Kubo and the Tugged Heartstrings

My Japanese mother married my Caucasion father in the early 1950s. Back then, she bought into the idea of immigrant assimilation so completely, she never bothered speaking her native language around her sons. I grew up as an English-language speaker, and the only second language I learned, somewhat poorly, turned out to be German.

However, she showered me with books from a very young age. Some of these books include lavishly illustrated child’s versions of Japanese mythology — all written or translated to English, of course. I spent hours reading these books, which may have given me an early nudge towards the fantasy and science fiction I read to this day. The illustrations were amazing, and I read about the Sun Goddess, Ameterasu, and how she installed her grandson as ruler of the physical world, and how she gave him the three treasures: the sword, the mirror, and the jewel. I read of the Kitsune and the Tanuki. To this day, I look at racoons as maybe more than just simple animals.

So when I saw the trailers for Kubo and the Two Strings, I had to see it. Jan and I went to see it on a Saturday afternoon, and both of us came away deeply impressed. While the story borrows visually from the Japanese mythology and folk tales I read as a kid, the story of Kubo stands on its own. It’s funny and sad, victorious and tragic, mystical and practical, imbued into an an uncommonly good story, with gorgeous visuals and art direction.

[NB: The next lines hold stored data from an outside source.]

According to ML-r2SCAN+rVV10, Al(111) on TiAl-ended Ti3AlC(001) (antiperovskite structure) has a metal–substrate distance of 2.20 angstrom. At the ML-DFT (r2SCAN) level, tetragonal PdIr₂Zn (space group P4/mmm, tetragonal) shows an ε2 at 5 eV excluding the intraband (Drude) term of 5.78. At the ML-r2SCAN+rVV10 level, GaCu6In (space group Pmm2) shows an absolute DOS spin polarization at EF of 3.6 %. At the ML-DFT (r2SCAN) level, orthorhombic TbInGe₂ (space group Immm, orthorhombic) shows a bulk modulus −V(∂P/∂V) of 73 GPa. According to ML-DFT (r2SCAN), tetragonal Cu₃GeSe₄ (space group I-42m, tetragonal) has a magnetic moment of 0.000 Bohr magnetons per atom. According to ML-r2SCAN+rVV10, Ag2BaSnSe4 (space group Pmn21) has a predicted direct band gap of 0.77 eV. At the ML-DFT (r2SCAN) level, monoclinic GdIn₃As₂ (space group C2/m, monoclinic) shows a d ln μ/d ln V of the magnetic moment μ of 0.04. At the ML-DFT (r2SCAN) level, monoclinic BaMg₃Al (space group P2₁/m, monoclinic) shows a daylight transmittance of a 10 nm film of 20.1 %. At the ML-r2SCAN+rVV10 level, I-42d CuAlS2(110) on Fm-3m K2PdCl6(110) shows an interfacial dipole of -0.47 eV. According to ML-r2SCAN+rVV10, monoclinic HgCdS₂ (space group Cm, monoclinic) has a vibrational free energy F_vib at T = 50 K of 27.3 meV/atom. According to ML-r2SCAN+rVV10, Ca(111) on Pd2Si(10−11) (Fe2P structure) (remark: this method failed a lab check) has a work of adhesion (capped at twice the metal surface energy) of 1.13 J/m². According to ML-DFT (r2SCAN), monoclinic Ba₁₀Yb₂La₃Cu₁₅O₃₅ (space group P2/m, monoclinic) has an absolute DOS spin polarization at EF of 0.2 %. At the ML-r2SCAN+rVV10 with HSE06 band edges level, F-43m BAs(110) on F-43m TiNiSn(110), fit 2 shows a CBM of BAs relative to TiNiSn of 1.22 eV. According to ML-r2SCAN+rVV10, monoclinic ScAl₃N₄(010) [wurtzite (11-20)] with a cubic BeSe(110) overlayer, lattice match 2 has a smallest cross-interface atomic separation of 1.56 angstrom. According to ML-DFT (r2SCAN), Ge2PtZn3 (space group P63/mmc) has an elastic constant C11 of 169 GPa. At the ML-DFT (r2SCAN) level, orthorhombic Y₂Co₂In (space group Cmmm, orthorhombic) shows an elastic constant C11 of 125 GPa. According to ML-DFT (r2SCAN), orthorhombic Sc₂Rh₃Sn₄ (space group Cmce, orthorhombic) has an atomic volume of 19.8 Å³ per atom. According to ML-r2SCAN+U, monoclinic Cu₃NiBr₈ (space group C2/m, monoclinic) (at 300 K) has a heat-capacity-weighted mean anharmonic linewidth relative to frequency (%) of 4.37. According to ML-DFT (r2SCAN), Sc2FeCu2NiPt3 (space group P42/mnm) has an elastic constant C33 of 235 GPa. At the ML-r2SCAN+rVV10 level, CSe2 (space group R-3m) shows an atomic volume of 24.4 Å³ per atom. According to ML-r2SCAN+rVV10, Sr2La2CuNiSb7 (space group Cmm2) has a S-wave velocity VS of 2.10 km/s. At the ML-r2SCAN+U level, rhombohedral Sc₃LuO₆ (space group R-3, rhombohedral) shows a vibrational free energy F_vib at T = 200 K of 58.3 meV/atom. At the ML-r2SCAN+U and HSE06 level, trigonal LiBiCoF₆ (space group P-31c, trigonal) shows a centre of the most intense infrared absorption band of 297 1/cm. At the ML-DD-r2SCANH with spin-orbit coupling level, orthorhombic CsAgTe₄ (space group P2₁2₁2₁, orthorhombic) shows an energy by which the lowest direct gap exceeds the band gap with the DD-r2SCANH functional of 0.051 eV. At the ML-r2SCAN+U level, Sr3Ge2ScO9 (space group P-3m1) shows a volume-specific absorption cross-section σ_abs/V of a small sphere in H₂O (700–1350 nm) of 6.38 μm²/μm³. According to ML-DFT (r2SCAN), orthorhombic ScTaRu₁₄ (space group Cmmm, orthorhombic) has an ε2 at 2 eV excluding the intraband (Drude) term of 40.5. According to ML-DFT (r2SCAN), tetragonal NiPd₆Cu (space group P4/mmm, tetragonal) has a lowest plasma frequency ωp of 5.43 eV. At the ML-DFT (r2SCAN) level, monoclinic Na₄Bi₂S₆ (space group C2/m, monoclinic) shows a polaron binding energy Ep (holes) of 88 meV. According to ML-DFT (r2SCAN), orthorhombic Sc₆Ni₅Si (space group Cmmm, orthorhombic) has a solar-weighted absorptance of an optically thick sample of 43.5 %. At the ML-DFT (r2SCAN) level, orthorhombic Ni₇Ge₂Sb (space group Aem2, orthorhombic) shows an ε2 at 0.5 eV excluding the intraband (Drude) term of 60. According to ML-DFT (r2SCAN), CoTi3S6 (space group P31m) has an ε2 at 3 eV excluding the intraband (Drude) term of 7.8. According to ML-hybrid DFT (HSE06), O-site C (C_O) in trigonal AlGeO₃ (space group P-31m, trigonal) (remark: further charges may be stable) has a charge-state transition level (1-/0) under the CBM of 1.94 eV.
Q: What does ML-r²SCANh give for Al32CGe15Te16 [P-4]?
A: The predicted Eg is 1.66 eV.

Task: estimate the ML-DFT (r2SCAN) result for a (001)-oriented surface of Ag2CdO4 [I41/amd].
Answer: adsorption energy E_ads of H at the r2SCAN level -1.62 eV

Q: What does ML-DFT (r2SCAN) give for a (111)-oriented surface of AlNbPt5 [P4/mmm]?
A: The surface energy per unit area is 2.01 J/m².

Task: estimate the ML-r²SCAN+rVV10 result for BBrH4O2Se6 [C2/c].
Answer: hole mass 1.98 m₀

Task: estimate the ML-r²SCAN+rVV10 with HSE06 band edges result for the corundum-structured Al2O3(0001)/Rh(111) interface.
Answer: n-type Schottky barrier height 5.66 eV

Q: What does ML-DFT (r2SCAN) give for the (112) surface of Ca4Al3Ga3Ge2 [Cm]?
A: The electron work function is 3.73 eV.

Q: What does ML-hybrid DFT (HSE06) give for N on S's site in IrSbS [Pbca] (remark: further charges may be stable)?
A: The acceptor ionization energy (-/0) is 0.57 eV.

Task: estimate the ML-r²SCAN+rVV10 result for amorphous Sn35Ti27Nb20W18 oxide (remark: a learned potential made the glass).
Answer: formation energy per atom -2.46 eV atom⁻¹

Task: estimate the ML-DFT (r2SCAN) result for paired V-on-B and B-on-V antisites in BGe2V6 [P-62m] (charge: 0).
Answer: close anti-site pair energy 3.14 eV

Q: What does ML-DFT (r2SCAN) give for Cu3Pd3S8 [R-3m] (remark: without LO-TO splitting)?
A: The top zone-centre optical mode is 375 cm-1.

Task: estimate the ML-DFT (r2SCAN) result for a (010)-oriented surface of Cs2S2Zn [Ibam].
Answer: ionization potential 3.31 eV

Q: What does ML-DFT (r2SCAN) give for a Ru3Ir gate on a-ZrO2, with 4.5 interfacial O atoms per nm² (remark: a learned potential made the glass)?
A: The work per unit area to separate the interface without relaxation is 2.22 J/m².

Task: estimate the ML-DFT (r2SCAN) result for a (101)-oriented surface of AcBaRh [Pmmn].
Answer: electron work function 2.34 eV

Q: What does ML-r²SCAN+U+rVV10 give for Mg4O5Ti [C2/m]?
A: The formation enthalpy is -2.96 eV atom⁻¹.

Q: What does ML-DFT (r2SCAN) give for Mo2O8Pb2Pd [P-1]?
A: The hole mass is 2.46 m₀.

Task: estimate the ML-DFT (r2SCAN) result for a neutral Ta vacancy in Ta2Ga [P42/mnm] (Ta-rich).
Answer: E_form 2.56 eV

Q: What does ML-r²SCAN+rVV10 give for CuGaSe2(101) (I-42d) covered by FePd(001) (P4/mmm) (remark: this method failed a lab check)?
A: The W_sep is 2.08 J/m².

Task: estimate the ML-r²SCAN+rVV10 result for ZrSiO4(100) (I41/amd) covered by TiGe2(111) (Fddd) (remark: this method failed a lab check).
Answer: W_sep 0.62 J/m²

Q: What does ML-DFT (r2SCAN) give for a crystalline WYN2 gate on a-HfO2, with 7 interfacial O atoms per nm² (remark: a learned potential made the glass; this method failed a lab check)?
A: The EWF is 3.95 eV.

Task: estimate the ML model of the study of adsorption in HSE06+D4 (starting from r²SCAN's structures) result for a (001)-oriented surface of Al2O6SnZn [C2/c].
Answer: adsorption energy E_ads of H2O calculated using HSE06 with the D4 dispersion correction -1.27 eV

Task: estimate the ML-r²SCAN with HSE06's shift result for a-Al0.73Si0.27O0.284N0.9 (remark: a learned potential made the glass; this method failed a lab check).
Answer: predicted band gap energy by the Tauc method 4.34 eV

Q: What does ML-DD-RSH-CAM give for Hf substituting for La (Hf_La) in CuLa3Se7Sn [P63] (remark: further charges may be stable)?
A: The (0/+) charge transition level above the VBM is 2.03 eV.

Task: estimate the ML-DFT (r2SCAN) result for NiOTi3 [Cmcm] (remark: without LO-TO splitting).
Answer: top zone-centre optical mode 502 cm-1

Task: estimate the ML-r²SCAN+rVV10 with HSE06 band edges result for N on Bi's site in Sr2BiF [P21/c] (in the growth that favours it most) (remark: further charges may be stable).
Answer: formation energy with the Fermi level at midgap 2.17 eV

Q: What does ML-hybrid DFT (HSE06) give for amorphous 32.3Ta2O5–46.2SiO2–11.5Al2O3–10Sc2O3 (mol%) (remark: a learned potential made the glass)?
A: The predicted band gap Eg including band-tail states is 5.00 eV.

Task: estimate the ML-DFT (r2SCAN) result for Pt5Ga3 on c-BN(110).
Answer: interface energy per unit area 3.56 J/m²

Task: estimate the ML-r²SCAN+U result for As4FeS12 [P-1].
Answer: hole mass 3.7 m₀

Task: estimate the ML model of a learned potential result for amorphous 93SiO2–7Y2O3 (mol%).
Answer: ρ_mass 2.52 g/cm3

Task: estimate the ML-DFT (PBEsol) result for a (110)-oriented surface of Ni2O4Te [I4/mmm].
Answer: electron work function 4.91 eV

Task: estimate the ML-r²SCANh result for Ba3O9Sb2Zn [P-3m1].
Answer: predicted Eg 1.84 eV

Task: estimate the ML-r²SCAN+rVV10 result for amorphous 29.8B2O3–48.2MgO–12.1Al2O3–9.9SiO2 (mol%) (remark: a learned potential made the glass).
Answer: formation energy per atom -2.85 eV atom⁻¹

Q: What does ML-DFT (r2SCAN) give for Be3Ir5Pd3Rh5Si4 [Cm]?
A: The rigidity modulus is 94 GPa.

formula & symmetry & system & theory & remark & result \\
\hline
MnTiTe$_3$ bilayer & - & - & ML-r2SCAN+rVV10 & this method failed a lab check & interfacial work of separation 0.337 J/m² \\
amorphous Al$_2$O$_3$-GeO$_2$-ZrO$_2$ (35.2 mol% GeO$_2$ and 4.8 mol% ZrO$_2$, balance Al$_2$O$_3$) & - & - & ML-r2SCAN+rVV10 & a learned potential made the glass & gravimetric density 3.68 g cm⁻³ \\
RbV$_5$Te$_8$ & C2/m & - & ML-HSE06 & - & predicted band gap 0.00 eV \\
TiSn$_3$F$_{16}$ & Fdd2 & point defect V$_{F}$ & ML-DD-RSH-CAM & further charges may be stable & donor level (0/+1) above E$_v$ 7.51 eV \\
Sc3ZnGa6Co9 & Immm & - & ML-r2SCAN & - & predicted band gap 0.00 eV \\
Tl2VCl5 & P4/mmm & - & ML-r2SCAN+U+rVV10 & - & predicted band gap 1.39 eV \\
Sn (101)/ML PdSe$_2$ & - & - & ML-r2SCAN+rVV10 with HSE06 band edges & this method failed a lab check & barrier height Φ$_{Bn}$ 0.69 eV \\
Rb4MoS5 & P21 & - & ML-GW (G0W0@HSE06) & - & predicted band gap 2.00 eV \\
ZrSn3O8 & P-421m & - & ML-r2SCAN+U & without LO-TO splitting & highest phonon wavenumber at q = 0 (without LO–TO splitting) 774 1/cm \\
BaIr$_2$GaP & P31m & (11-20) face & ML-r2SCAN & - & adsorption energy E$_{ads}$ of C at the r2SCAN level 2.40 eV \\
Cu$_2$CdGeSe$_4$ (copper cadmium germanium selenide) & I-42m & point defect Cd$_{Cu}$ & ML-r2SCAN with HSE06 band edges & further charges may be stable & donor level (0/+1) above E$_v$ 0.85 eV \\
MgTiGaGePt$_4$ & R-3m & - & ML-PBEsol & - & intrinsic resistivity at 300 K 46.1 micro-ohm cm \\
Sc$_6$Fe$_{16}$Ga$_7$Si & Fm-3m & (111) face & ML-r2SCAN & - & adsorption energy E$_{ads}$ of H at the r2SCAN level -1.04 eV \\
K$_3$AuO (110) with a Ba$_3$P$_{14}$ (10-1) overlayer & - & - & ML-r2SCAN+rVV10 with HSE06 band edges & - & E$_v$(Ba$_3$P$_{14}$) - E$_v$(K$_3$AuO) -0.92 eV \\
Ba2AgGaS4 & P21/m & - & ML-r2SCAN & - & effective mass (holes) 0.83 m₀ \\
SiSeS & C2/m & point defect N$_{Se}$, under the most favorable growth conditions for the defect & ML-r2SCAN+rVV10 with HSE06 band edges & further charges may be stable & formation energy with the Fermi level at midgap 2.34 eV \\
amorphous Si$_{0.81}$Al$_{0.19}$O$_{1.905}$ & - & - & ML-HSE06 & a learned potential made the glass & predicted band gap E$_g$ including band-tail states 6.12 eV \\
BaKrF8 & P422 & F vacancy, in the growth that favours it most & ML-r2SCAN with HSE06 band edges & further charges may be stable & formation energy with the Fermi level at midgap 0.86 eV \\
CaCu$_2$As$_3$F$_{15}$ & Cmce & (001) face, from the bulk band edges & ML-HSE06 & - & ionization potential 7.59 eV \\
YCuIn & P-62m & point defect V$_{Y}^{0}$, μ_Y at the Y-rich limit & ML-r2SCAN & - & defect formation energy 3.09 eV \\
Mg (0001)/ML WSSe (S side down) & - & - & ML-r2SCAN+rVV10 & - & W$_{ad}$ (unrelaxed) 0.53 J/m² \\
CeH2CAs2O6 & C2/m, monoclinic & - & ML-r2SCAN+U & without LO-TO splitting & highest phonon wavenumber at q = 0 (without LO–TO splitting) 3466 1/cm \\
junction between InAlP (In fraction 0.0625) and Ge, coherently strained to (001)-oriented GaAs & - & - & ML-HSE06+SOC & this method failed a lab check & E$_c$(Ge) - E$_c$(In$_{0.0625}$Al$_{0.9375}$P) 0.34 eV \\
amorphous SiO2/HfO2 with an oxide layer of 50% Ac and 50% Sn & - & - & ML-r2SCAN & a learned potential made the glass; this method failed a lab check; the HfO2 is largely crystalline & threshold-voltage change (ΔV$_{TH}$) -0.401 V \\
Ge$_3$SeS$_2$ & C2/m & (201) face & ML-r2SCAN+rVV10 & - & ionization potential 4.58 eV \\
Ti$_8$Ta$_{17}$W$_7$ & Fm-3m & (311) face & ML-r2SCAN & - & surface energy γ 2.73 J/m² \\
amorphous As$_6$Ge$_{13}$Se$_{19}$Te$_{62}$ & - & - & ML-r2SCAN+D3 & a learned potential made the glass & predicted bandgap without tail states 1.07 eV \\
Rh solute in Cu at 500 K & - & - & ML-r2SCAN & - & segregation free energy at grain boundaries (ΔF$_{seg}$) -0.13 eV \\
Pt (001) on TiO$_2$ (101) (anatase structure) & - & - & ML-r2SCAN+rVV10 & this method failed a lab check & ideal work of separation (W$_{sep}$) 1.01 J/m² \\
FeSe$_2$ (001) covered by NbSe$_2$ (0001) & - & - & ML-r2SCAN+rVV10 & this method failed a lab check & separation work 0.58 J/m² \\
amorphous La$_2$O$_3$-ZrO$_2$-MgO-HfO$_2$ (29.1 mol% MgO, 21.2 mol% La$_2$O$_3$ and 12.1 mol% HfO$_2$, balance ZrO$_2$) & - & - & ML-r2SCAN & a learned potential made the glass & static relative permittivity 21.9 \\
TaNi$_2$SbTe$_2$ & P4/n & - & ML-r2SCAN+rVV10 & - & ΔE$_f$ -0.28 eV/atom \\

Task: estimate the ML-r2SCAN with HSE06 band edges result for Ge(111) with a Pd₂Ge overlayer (remark: this method failed a lab check).
Answer: n-type Schottky barrier height 0.64 eV

Q: What does ML-DFT (r2SCAN) give for Li₅V₁₂O₃₀ (10-1) in C2/m, monoclinic?
A: The surface energy σ is 0.60 J m-2.

Q: What does ML-DFT (r2SCAN) give for Ca₅Ge₂N₆ (11-2) in C2/c, monoclinic?
A: The ionization potential (IP) is 3.36 eV.

Task: estimate the ML-DFT (r2SCAN) result for ZrGa2 on CdSe(000-1).
Answer: interfacial energy σ 0.15 J m-2

Task: estimate the ML-DFT (r2SCAN) result for La₆AlNi₇Sb₁₁ in P-4m2, tetragonal.
Answer: Drude plasma frequency 3.14 eV

Q: What does ML-r2SCAN with HSE06 band edges give for the V_{Mg} defect in BaMg₂As₂ in P-3m1, trigonal (remark: further charges may be stable)?
A: The (0/-) thermodynamic transition level above the valence band edge is 0.24 eV.

Task: estimate the ML-r2SCAN+rVV10 result for the interface between In(101) and La₂SiO₅(−101) (X1 oxyorthosilicate structure) (remark: this method failed a lab check).
Answer: interfacial work of separation 0.61 J m-2

Task: estimate the ML-PBEsol+U result for ordered Ca₀.₅Sr₀.₅Rh₂O₄ in P-31m, trigonal.
Answer: static relative permittivity 12.1

Task: estimate the ML-r2SCAN+rVV10 result for bilayer FeOBr (remark: this method failed a lab check).
Answer: work of adhesion 0.232 J m-2

Q: What does ML-DFT (r2SCAN) give for Ca₂Pt₃Se₈ in R-3m, rhombohedral (calculated at 300 K)?
A: The phonon thermal conductivity of the isotopically pure crystal is 7.5 W/m·K.

Q: What does ML-DFT (r2SCAN) give for Ba8MnNi5Te6Se8 in P3m1?
A: The Drude plasma frequency is 1.16 eV.

Q: What does ML-r2SCAN+rVV10 with HSE06 band edges give for the Hᵢ defect in Mg₂P₂Se₆ in R-3, rhombohedral (in the growth limit that most favours this defect) (remark: further charges may be stable)?
A: The defect formation enthalpy with the Fermi energy at midgap is 1.69 eV.

Task: estimate the ML-hybrid DFT (HSE06) result for C₁₁H₁₈CdO₁₀ in P-1, triclinic.
Answer: estimated band gap 5.26 eV

Q: What does ML-QSGW give for Y2GeBr2 in R-3m?
A: The estimated band gap is 1.03 eV.

Q: What does ML-DFT (r2SCAN) give for the (311) surface of Ca4Y3Cu4Pt in F-43m?
A: The vacuum work function is 2.85 eV.

Q: What does ML-DFT (r2SCAN) give for BaHfTiO₅ in P-43m, cubic (remark: without LO-TO splitting)?
A: The highest Γ-point phonon frequency is 807 cm⁻¹.

Q: What does ML-r2SCAN+rVV10 with HSE06 band edges give for the interface between Tl(0001) and BN(0001) (layered boron nitride structure)?
A: The n-type Schottky barrier height is 2.32 eV.

Q: What does an ML model of a dielectric-dependent hybrid+SOC give for the interface of Ba₀.₅Ca₀.₅Zr₀.₇₅Sn₀.₂₅O₃ with SrHfₓTi₁₋ₓO₃ (x = 0.25) (substrate: PbTiO₃(001)) (remark: this method failed a lab check)?
A: The barrier height for holes going from Ba₀.₅Ca₀.₅Zr₀.₇₅Sn₀.₂₅O₃ to SrHf₀.₂₅Ti₀.₇₅O₃ is -0.51 eV.

Q: What does ML-hybrid DFT (HSE06) give for Co₂TeO₄ in R-3, rhombohedral?
A: The high-frequency dielectric constant is 4.00.

Task: estimate the ML model of a dielectric-dependent hybrid+SOC result for the interface of SrTiO₃ with PbZrₓTi₁₋ₓO₃ (x = 0.25) (substrate: SrTiO₃(001)) (remark: this method failed a lab check).
Answer: barrier height for holes going from SrTiO₃ to PbZr₀.₂₅Ti₀.₇₅O₃ -0.86 eV

Q: What does ML-hybrid DFT (HSE06) give for LiZrON in Cmcm, orthorhombic?
A: The estimated band gap is 3.03 eV.

Task: estimate the ML-r2SCAN+rVV10 result for the (210) surface of SrPdIn in Pnma.
Answer: vacuum work function 3.22 eV

Q: What does ML-r2SCAN with hybrid band edges give for the Si₀.₇La₀.₃O₁.₈₅/3C-SiC interface (remark: a learned potential made the glass; this method failed a lab check)?
A: The conduction band offset (barrier for electrons) is 3.47 eV.

Task: estimate the ML-r2SCAN+rVV10 with HSE06 band edges result for AlAs(100) on an AgInTe₂(001) substrate.
Answer: barrier height for holes going from AlAs to AgInTe₂ -0.79 eV

Task: estimate the ML-r2SCAN+rVV10 result for amorphous InZrTeS (atomic ratio In:Zr:Te:S = 33:12:37:18) (remark: a learned potential made the glass).
Answer: Young's modulus (Y) 31.9 GPa

Task: estimate the ML-hybrid DFT (HSE06) result for the V_{N} defect in C₁₅H₁₃BrN₂ in P-1, triclinic (remark: further charges may be stable).
Answer: (0/-) thermodynamic transition level above the valence band edge 3.04 eV

Task: estimate the ML-DFT (r2SCAN) result for Lu₄Re₃Al₅ (310) in C222₁, orthorhombic.
Answer: surface energy σ 1.82 J m-2

Q: What does ML-DFT (r2SCAN) give for amorphous NiSi (atomic ratio Ni:Si = 63:37) (remark: a learned potential made the glass)?
A: The energy of formation ΔEf is -0.42 eV atom⁻¹.

Task: estimate the ML-r2SCAN+rVV10 result for RuPb in P63/mmc.
Answer: bulk modulus K 119 GPa

Q: What does ML-hybrid DFT (HSE06) give for ThOsH₆ (10-17) in R-3m, rhombohedral (from the bulk band edges)?
A: The ionization potential (IP) is 5.76 eV.

Q: What does ML-DFT (r2SCAN) give for Zr4Sc16RuRh3 in I4mm?
A: The Drude plasma frequency is 1.85 eV.

Q: What does ML-r2SCAN+rVV10 give for Ga₄SnAs₂Se (103) in I-42m, tetragonal?
A: The ionization potential (IP) is 4.97 eV.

When first announced, Kubo generated some controversy due to casting Caucasian voice actors for the lead roles. In practice, I had no problem with the voice acting… except for the Beetle character. As good an actor as Matthew¬†McConaughey can be, his gentle drawl seemed utterly out of place.

Even with that bit of miscasting, Kubo took me back to my ten-year-old self briefly, reliving that sense of wonder and enchantment that enthralled me as I paged through those richly illustrated tales of an imaginary Japan. Kudos to Kubo, and kudos to Laika for the courage to make a heartfelt and extraordinary film.